* [WORK TASK]: Please restate each entry below, word for word.
··· DATASET ENTRIES
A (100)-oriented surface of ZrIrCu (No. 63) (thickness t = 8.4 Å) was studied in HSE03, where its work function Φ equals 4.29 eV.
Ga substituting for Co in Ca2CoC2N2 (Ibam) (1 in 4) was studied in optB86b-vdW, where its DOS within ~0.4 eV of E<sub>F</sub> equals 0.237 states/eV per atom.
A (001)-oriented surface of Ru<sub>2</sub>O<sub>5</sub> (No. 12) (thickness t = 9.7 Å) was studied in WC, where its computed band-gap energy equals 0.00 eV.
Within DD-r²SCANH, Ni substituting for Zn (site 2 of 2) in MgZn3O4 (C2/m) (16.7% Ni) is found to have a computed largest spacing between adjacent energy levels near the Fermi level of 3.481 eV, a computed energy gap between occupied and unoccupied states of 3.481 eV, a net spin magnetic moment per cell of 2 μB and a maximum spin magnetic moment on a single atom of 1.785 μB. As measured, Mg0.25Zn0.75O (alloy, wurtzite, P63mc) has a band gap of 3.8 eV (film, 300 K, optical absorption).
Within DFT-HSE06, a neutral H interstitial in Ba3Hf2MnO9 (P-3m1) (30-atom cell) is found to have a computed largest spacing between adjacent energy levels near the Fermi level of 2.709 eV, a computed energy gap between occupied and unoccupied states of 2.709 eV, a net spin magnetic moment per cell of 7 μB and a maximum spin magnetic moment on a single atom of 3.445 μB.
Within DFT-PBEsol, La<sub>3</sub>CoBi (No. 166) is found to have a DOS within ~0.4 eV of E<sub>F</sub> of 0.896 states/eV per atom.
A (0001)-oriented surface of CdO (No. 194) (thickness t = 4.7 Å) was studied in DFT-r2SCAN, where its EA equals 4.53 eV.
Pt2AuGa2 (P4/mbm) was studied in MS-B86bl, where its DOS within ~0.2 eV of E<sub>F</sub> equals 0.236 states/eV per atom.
······
* [SOLUTION TO THE EXERCISE]:
A (100)-oriented surface of ZrIrCu (No. 63) (thickness t = 8.4 Å) was studied in HSE03, where its work function Φ equals 4.29 eV.
Ga substituting for Co in Ca2CoC2N2 (Ibam) (1 in 4) was studied in optB86b-vdW, where its DOS within ~0.4 eV of E<sub>F</sub> equals 0.237 states/eV per atom.
A (001)-oriented surface of Ru<sub>2</sub>O<sub>5</sub> (No. 12) (thickness t = 9.7 Å) was studied in WC, where its computed band-gap energy equals 0.00 eV.
Within DD-r²SCANH, Ni substituting for Zn (site 2 of 2) in MgZn3O4 (C2/m) (16.7% Ni) is found to have a computed largest spacing between adjacent energy levels near the Fermi level of 3.481 eV, a computed energy gap between occupied and unoccupied states of 3.481 eV, a net spin magnetic moment per cell of 2 μB and a maximum spin magnetic moment on a single atom of 1.785 μB. As measured, Mg0.25Zn0.75O (alloy, wurtzite, P63mc) has a band gap of 3.8 eV (film, 300 K, optical absorption).
Within DFT-HSE06, a neutral H interstitial in Ba3Hf2MnO9 (P-3m1) (30-atom cell) is found to have a computed largest spacing between adjacent energy levels near the Fermi level of 2.709 eV, a computed energy gap between occupied and unoccupied states of 2.709 eV, a net spin magnetic moment per cell of 7 μB and a maximum spin magnetic moment on a single atom of 3.445 μB.
Within DFT-PBEsol, La<sub>3</sub>CoBi (No. 166) is found to have a DOS within ~0.4 eV of E<sub>F</sub> of 0.896 states/eV per atom.
A (0001)-oriented surface of CdO (No. 194) (thickness t = 4.7 Å) was studied in DFT-r2SCAN, where its EA equals 4.53 eV.
Pt2AuGa2 (P4/mbm) was studied in MS-B86bl, where its DOS within ~0.2 eV of E<sub>F</sub> equals 0.236 states/eV per atom.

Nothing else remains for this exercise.